I must sadly report that occasional fits of absurd coughing are not great for concentration, really something that derails the ol’ trains of thought, but I’ve been making progress on Quicker than Blood’s outlines.
Outlines, plural.
I had some interesting ideas on how I might structure the book, but then those didn’t quite work out, and THEN I had some other ideas so I rewrote the outline from scratch to see how those would work out, and… well. I think the issue is the hind-end of the storyline. I may wind up excising the entire rump half of my novel and try transplanting in a new ass – an exotic surgical technique, but one that may well work for me.
Part of me wants to go for a very weird structure, with interlocking frame stories – in the past, present, future. All very timey-wimey and spaghetti-ish, a really extreme version of getting into the past via the Roman numeral past chapters in Dog Country and Troy’s nightmares in Mouse Cage, but… I am not sure it fits.
In lieu of flashbacks, and possibly more useful for a crime/heist story, I may go with multiple POVs stretched between Bobby Winch (one of the younger generation of foxes, derived from the same geneline as Uncle Fred from Mouse Cage), a Dixon sister, (as from Jennifer and Janine’s geneline), an Estian, a Kyles (as-yet unmet ferrets), and, MAYBE, a human investigator chasing them.
We’ll see. I am still playing around with it, and things may change if I find a more attractive rear end for this thing.

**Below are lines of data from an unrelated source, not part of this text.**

r²SCAN predicts that tetragonal La₂Ni₄GeP₃ (P4̄m2) has a reflectance (450 nm) of 43 %, a reflectance (550 nm) of 44 %, a reflectance (633 nm) of 47 % and a reflectance (650 nm) of 46 %.
r2SCAN shifted to the HSE06 gap predicts that monoclinic SrMg₃TiN₄ (Cm) has a refractive index at long wavelengths of 2.32, an electronic permittivity of 5.37, a refractive index at 589 nm of 2.44, a birefringence at long wavelengths of 0.102, a birefringence at 589 nm of 0.131 and a Abbe number of 13.
r²SCAN gives monoclinic Fe₄AlGe (C2/m) a mean Bader basin volume (Fe) of 12.7 Å³, a mean Bader basin volume (Al) of 7.4 Å³ and a mean Bader basin volume (Ge) of 16.3 Å³.
r2SCAN+rVV10 gives CuAsTe3 (Cmc21) an energy above hull of 56 meV/atom, a cohesive energy of 2.92 eV/atom, a density of 6.22 g/cm³ and a formation energy with spin-orbit coupling of 0.028 eV/atom.
r²SCAN predicts that PuMo2Si2C (P4/mmm) has a states at the Fermi level per eV per atom of its element (Pu 6d) of 0.14, a states at the Fermi level per eV per atom of its element (Pu 5f) of 0.60, a states at the Fermi level per eV per atom of its element (Mo 4d) of 0.42, a states at the Fermi level per eV per atom of its element (Si 3p) of 0.11 and a states at the Fermi level per eV per atom of its element (C 2p) of 0.080.
r2SCAN+U predicts that cubic Cu₃As₄O₆F₆ (I23) has a volume of 13.5 Å³/atom.
r²SCAN gives monoclinic Na₃YPu₂S₆ (C2/m) a nearest neighbours (Y–S) of 2.76 Å, a nearest neighbours (Pu–S) of 2.80 Å and a nearest neighbours (Na–S) of 2.92 Å.
r2SCAN+rVV10 predicts that orthorhombic Rb₂AgMnS₄ (Fddd) has a quadrupole coupling size (S) of 13.2 MHz and a highest NQR line (S) of 7.34 MHz.
HSE gives rhombohedral Rb₃Tl₃PbO₈ (R3̄m) a calculated least direct gap of 2.24 eV, a calculated band gap with spin-orbit coupling of 2.12 eV and a calculated least direct gap with spin-orbit coupling of 2.20 eV.
r²SCAN predicts that orthorhombic Ti₃SnH₂ (Ama2) has a resistivity times mean free path along worst axis of 18.6 ×10⁻¹⁶ Ω m² and a spin polarisation of current of 8 %.
r2SCAN+U predicts that rhombohedral MgTi₂(PO₄)₃ (R3̄c) has an other spins edge below the valence band top of 2.75 eV and an other spins edge above the conduction band bottom of 1.24 eV.
r²SCAN predicts that tetragonal V₂MnIr₂CuAl₂ (P4̄m2) has a states at Fermi level with spin-orbit coupling of 0.43 per eV per atom and a cohesive energy with spin-orbit coupling of 5.08 eV/atom.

One of my real problems is that while the book is theoretically about Bobby, I start thinking about his co-criminals and start making notes about them for pages and pages. There is the severe risk one of them tries to steal the show.
Otherwise, I am very privileged to have recently been getting some positive reviews.
If you haven’t seen them, they are:
https://thebookbeard.wordpress.com/2023/02/07/review-mouse-cage-by-malcolm-f-cross/
(From a SPSFC reviewer!)
and
https://furrybookreview.com/dog-country-and-mouse-cage-by-malcolm-f-cross/
(From a furry fandom reviewer, unrelated to the SPSFC!)
Also, Mouse Cage was just nominated for best novel in the Ursa Major Award.
https://ursamajorawards.org/Voting.htm
(Also nominated – A Furry Faux Paw by Jessica Kara – which I suspect is going to do well, it’s mainstream published YA about the furry fandom and con culture itself, which I think we’ve all been waiting to see; Brothers at Arms by R.A. Meenan, which like Toledot by Madison Scott-Clary is a book two in a series, so both of those definitely have appreciative audiences; and Scars of the Golden Dancer, by NightEyes Dayspring, has lots of people saying good things about it.)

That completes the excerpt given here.